DOCUMENT SEGMENT section start

There have been times when I had lots of readers and visitors and felt quite connected to people through blogging. And there have been times with hardly any visits, reads, or interactions. A lot of this has come down to me and my own investment in this space, I know.

After quite a long absence when my son was born, I’ve had trouble knowing how and when to pick back up over here—how to connect what this space was and now is into a coherent whole.

And as is often the case when I’m pondering and without answers, I pull in and keep quiet until I’m ready and know what I want to say. Thus the intermittent months of silence on all my social media.

I vacillate between being someone who startles people with my honesty about hard things on one hand and being deeply introverted and private on the other. I realize this sometimes leaves people not knowing where they stand with me—and leaves me not knowing what and how to share in a space like this.

So you want to know what my conclusion is after all these deep thoughts and said ponderings?

It’s just a blog. You should probably chill out.

DOCUMENT SEGMENT section end

--- WHAT TO DO ---
According to the blog post, what does the writer do when pondering and without answers?

INFORMATION SUPPLIED section start

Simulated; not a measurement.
{"formula": "CsPbF3", "space_group": "Pm-3m", "property": "band gap under pressure", "method": {"name": "r²SCAN, from cells of slightly less and more volume with the shape and atoms relaxed, at 0 K", "program": "dft", "known_error": "In our tests of r²SCAN on nine mostly stiff crystals without moments, the gap's dE/d ln V was on average 1.0 eV from the measured one and its dE/dP 7 meV per GPa, though a soft crystal's error per GPa can be many times that."}, "notes": ["The slopes leave out spin–orbit coupling, which can change them.", "The remaining notes are on the crystal's structure and ground state.", "A real form can lie above another if it is made at high pressure or temperature. DFT can also misrank two forms, as r²SCAN puts rutile above anatase, and hcp Co above bcc.", "Without spin–orbit coupling, the gap in r²SCAN of a halide of Tl or Pb is typically about 10% too narrow.", "With spin–orbit coupling a gap in r²SCAN is usually too narrow, so it needn't be nearer the real one than the gap without."], "caution": "The crystal's structure or ground state is in some doubt; see the notes after the results.", "structure": {"cell": {"a": 4.832}, "sites": [["Cs", "1a", 0, 0, 0], ["Pb", "1b", 0.5, 0.5, 0.5], ["F", "3c", 0, 0.5, 0.5]], "relaxed_in": "r²SCAN", "starting_structure": "a measured one from the Crystallography Open Database"}, "values": {"gap_slope_with_pressure_meV_per_GPa": -99.7, "gap_slope_with_log_volume_eV": 4.58, "least_direct_gap_slope_with_log_volume_eV": 4.58, "hydrostatic_bulk_modulus_GPa": 45.9}, "ground_state": {"method": "r²SCAN", "program": "dft", "energy_above_hull_meV_per_atom": 13, "band_gap_eV": 3.18, "band_gap_with_spin_orbit_eV": 2.06, "magnetic_order": "none"}, "notes_on_the_results": {"notes": ["With 2% less and more volume (steps of 0.02 in ln V), and the shape and atoms relaxed, the pressure changes by +0.96 and −0.87 GPa, which is a bulk modulus of 45.9 GPa.", "The r²SCAN gap changes by −94 meV when squeezed and by +89 meV when stretched, so dE/d ln V is 4.58 eV and dE/dP is −99.7 meV per GPa.", "The gap stays direct, so the least direct gap has nearly the same slope.", "The remaining notes are on the crystal's structure and ground state.", "The crystal lies 13 meV per atom above another structure of this formula, one built by analogy with a form of CsSnF₃, in space group Pnma."]}, "run_times": {"this_property": ["r²SCAN relaxation in a fixed cell, 3 runs (5 atoms, 500 k-points, 1 step): 6 to 7 s each on 4 vCPUs (AMD EPYC), summing to 20 s.", "r²SCAN single point with band energies, 3 runs (5 atoms, 5×5×5 k-mesh, bands at 20 k-points): 5 s each on 4 vCPUs (AMD EPYC), summing to 15 s.", "Together these used 2.3 vCPU-minutes."]}}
dangling bonds and of the H's loss, with zero-point terms, HSE06 was 0.35 eV off on average (16% of their size). That missed our marks, but beat predicting no change between like cases. The others' mean misses were: HISS 0.36 eV (17%), r²SCAN 0.39 eV (18%). At the Si and Ge of a channel, its barriers counted from H₂ in the gas were on average 0.33 eV too low (21%), and its energies to free an H atom 0.48 eV too high (18%). Those are all in Si, SiGe, SiC or SiO₂, and no other material's, passivant's or step's energy was checked. On Al₂O₃ on Al₀.₂₅Ga₀.₇₅N(0001): The disorder of so small a cell leaves a built-in field of about 0.6 V/nm in the film, in HSE06, which shifts its levels with depth. The Al₂O₃ has partly ordered, following the crystal, with its O in five planes, so it is no true glass, though its band edges are taken as the glass's."}, {"for": ["H₂", "H₂O"], "about": "Plane-wave PAW DFT, with waves that fade out about a cutoff of 510 eV and end at 561, the one k-point (¼, ¼, ¼) and 0.01 eV of Gaussian smearing. A learned potential proposed each route, and r²SCAN and HSE06 each relaxed its ends and its elastic band. The other hybrids are single points on HSE06's path, and the other functionals on r²SCAN's. Each member has its own lowest route, so the partner atoms can differ, as well as what the series changes. A route has a start and an end. Each is this route's own local minimum, with the reactants or the products side by side, and their lowest form can lie well under it. Against 10 measured activation energies of H₂'s reaction with dangling bonds and of the H's loss, with zero-point terms, HSE06 was 0.35 eV off on average (16% of their size). That missed our marks, but beat predicting no change between like cases. The others' mean misses were: HISS 0.36 eV (17%), r²SCAN 0.39 eV (18%). At the Si and Ge of a channel, its barriers counted from H₂ in the gas were on average 0.33 eV too low (21%), and its energies to free an H atom 0.48 eV too high (18%). Those are all in Si, SiGe, SiC or SiO₂, and no other material's, passivant's or step's energy was checked. On Al₂O₃ on Al₀.₂₅Ga₀.₇₅N(0001): The disorder of so small a cell leaves a built-in field of about 0.6 V/nm in the film, in HSE06, which shifts its levels with depth. The Al₂O₃ has partly ordered, following the crystal, with its O in five planes,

INFORMATION SUPPLIED section end

--- REPLY TO THE TASK ---
The writer pulls in and keeps quiet until ready and sure of what to say.